If you want to discriminate multiple sources of background, you might consider a multiclass approach, where instead of training “Signal” and “Background” samples, you train a number of arbitrarily named samples. See this tutorial for training and this one for application. You can also consider what is done in this other tutorial for training multiple backgrounds.

Hope that helps.

mgoncerz · September 9, 2021, 8:58pm

Dear @mwilkins, thank you for suggestions. I think that the multiclass approach is a bit of an overkill for my case. In the end I am only interested in a simple BDT trained to discriminate signal against a combined background from multiple sources.

I can, of course, prepare such a combined background sample manually, but I’ve assumed that TMVA may have some way of handling that built in.

I would still like to prepare the training and testing sub-samples myself though, so that I can do the actual analysis outside of TMVA GUI. Unfortunately, I can’t really find any clear example of it being done.

What I’m mostly confused by is whether I should call PrepareTrainingAndTestTree() after I have added appropriate trees using TMVA::Types::kTraining and TMVA::Types::kTesting, as it seems to be doing the splitting as well.

mwilkins · September 9, 2021, 9:55pm

Hi, @mgoncerz,

Okay, I think I understand your question now. I’m actually not sure you need to call PrepareTrainingAndTestTree at all… Glancing at the source code, it looks like calling AddSignalTree and AddBackgroundTree, as you’ve done, already accomplish what you need, but I should say I am not an expert here. Perhaps try running your code without the PrepareTrainingAndTestTree line and see if it behaves as you expect.

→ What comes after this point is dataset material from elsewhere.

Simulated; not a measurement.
{"formula": "SrY2Se4", "space_group": "Cmcm", "property": "orbital make-up of the electronic states", "method": {"name": "r²SCAN+rVV10, with Löwdin's projections of the states", "program": "our DFT code", "known_error": "In our tests on 61 crystals, our DFT code and VASP agreed within 0.05 eV on a centre and 1 point on a share nine times in ten, but another choice of orbitals often changes a share by 10 to 60% of itself, and typically moves a centre by 0.1 eV, or by 0.3 for an early metal's d and 0.7 for a metal's p."}, "notes": ["Our DFT code projects the states on free atoms' orbitals, made orthogonal by Löwdin's method, and our own script averages over energy, so counts and shares are approximate.", "A shell's centre is the mean energy of the middle 80% of its filled states, over all its element's atoms, and its marks are the means around their 10% and 90% points. Its count includes its share of the bonds, so a formally empty shell has one too.", "Energies are from the valence-band top, and states are counted down to −17 eV. A shell may have gaps between its marks, so its centre is a mean and needn't be a level. Weight in a distant band can pull a mark far out, and the centre too.", "The shares of the highest filled and the lowest empty state are means over any states that are degenerate with them. Those within 0.3 eV can differ, since a flatter band nearby can outweigh that state.", "The rest of the states lies in shells that aren't named, such as most elements' outer s, or in no orbital, as between the atoms. Most metals' empty p shells aren't projected on, so their neighbours' counts and shares take in part of that weight.", "The empty d shell of Sr is projected on for the shares, and not for the counts.", "The d shells of Sr and Y are wide enough to take in part of the neighbours' states, so their weight in the filled states can be too high.", "These states are calculated without spin–orbit coupling, which would split Se 4p.", "The remaining notes are on the crystal's structure and ground state.", "The gap in r²SCAN+rVV10 is typically 20 to 30% too narrow, by our tests."], "caution": "The crystal's structure or ground state is in some doubt; see the notes after the results.", "structure": {"cell": {"a": 4.111, "b": 13.48, "c": 13.97}, "sites": [["Sr", "4c", 0, 0.1124, 0.25], ["Y", "8f", 0, 0.3655, 0.0687], ["Se", "4a", 0, 0, 0], ["Se", "4c", 0, 0.4478, 0.25], ["Se", "8f", 0, 0.2712, 0.616]], "relaxed_in": "r²SCAN+rVV10", "starting_structure": "a calculated one from the Alexandria database"}, "values": {"filled_shells": {"Y 4d": {"electrons_per_atom": 1.8, "centre_eV": null, "lower_mark_eV": null, "upper_mark_eV": -1.2}, "Se 4p": {"electrons_per_atom": 4.9, "centre_eV": -1.91, "lower_mark_eV": -3.2, "upper_mark_eV": -0.7}}, "shares_within_0.3_eV_of_the_valence_band_top_percent": {"Se 4p": 92, "Y 4d": 4, "Sr 4d": 2, "the rest": 2}, "shares_within_0.3_eV_of_the_conduction_band_bottom_percent": {"Y 4d": 78, "Sr 4d": 9, "Se 4p": 8, "the rest": 5}, "shares_of_the_highest_filled_state_percent": {"Se 4p": 96, "Sr 4d": 1, "Y 4d": 1, "the rest": 2}, "shares_of_the_lowest_empty_state_percent": {"Y 4d": 78, "Sr 4d": 12, "Se 4p": 6, "the rest": 4}}, "ground_state": {"method": "r²SCAN+rVV10", "program": "our DFT code", "energy_above_hull_meV_per_atom": 13, "magnetic_order": "none"}, "notes_on_the_results": {"notes": ["Part of Y 4d lies far down, among the s bands, which pull its lower mark down to −10.9 eV, and can pull its centre too, which comes out at −3.03 eV, so neither is given as a value.", "The remaining notes are on the crystal's structure and ground state.", "The crystal lies 13 meV per atom above another structure of this formula, one from the Materials Project in space group Pnma."]}, "run_times": {"this_property": ["Our DFT code, r²SCAN+rVV10 single point with density of states, 2 runs (14 atoms, 147 k-points, 784-point k-mesh for the density of states): 56 to 63 s each on 16 vCPUs (AMD EPYC).", "Of these, the runs added for the analysis of the shells (methods run: r²SCAN+rVV10) used 17 vCPU-minutes.", "Of these, the runs added for the analysis of the band edges (methods run: r²SCAN+rVV10) used 15 vCPU-minutes.", "A calculation may also rest on runs that weren't added for it."]}}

jalopezg · September 9, 2021, 11:29pm

Hi @mgoncerz,

What I suggest is to invite @moneta to this topic; he might provide some hints regarding the issue.

Cheers,
J.

moneta · September 28, 2021, 3:38pm

Hi,

I think if you are doing yourself the splitting by adding the trees with the right training/testing flags you should not need to call PrepareTrainingAndTestTree. I have not tested this workflow, so in case it does not work, please let me know

Cheers

Lorenzo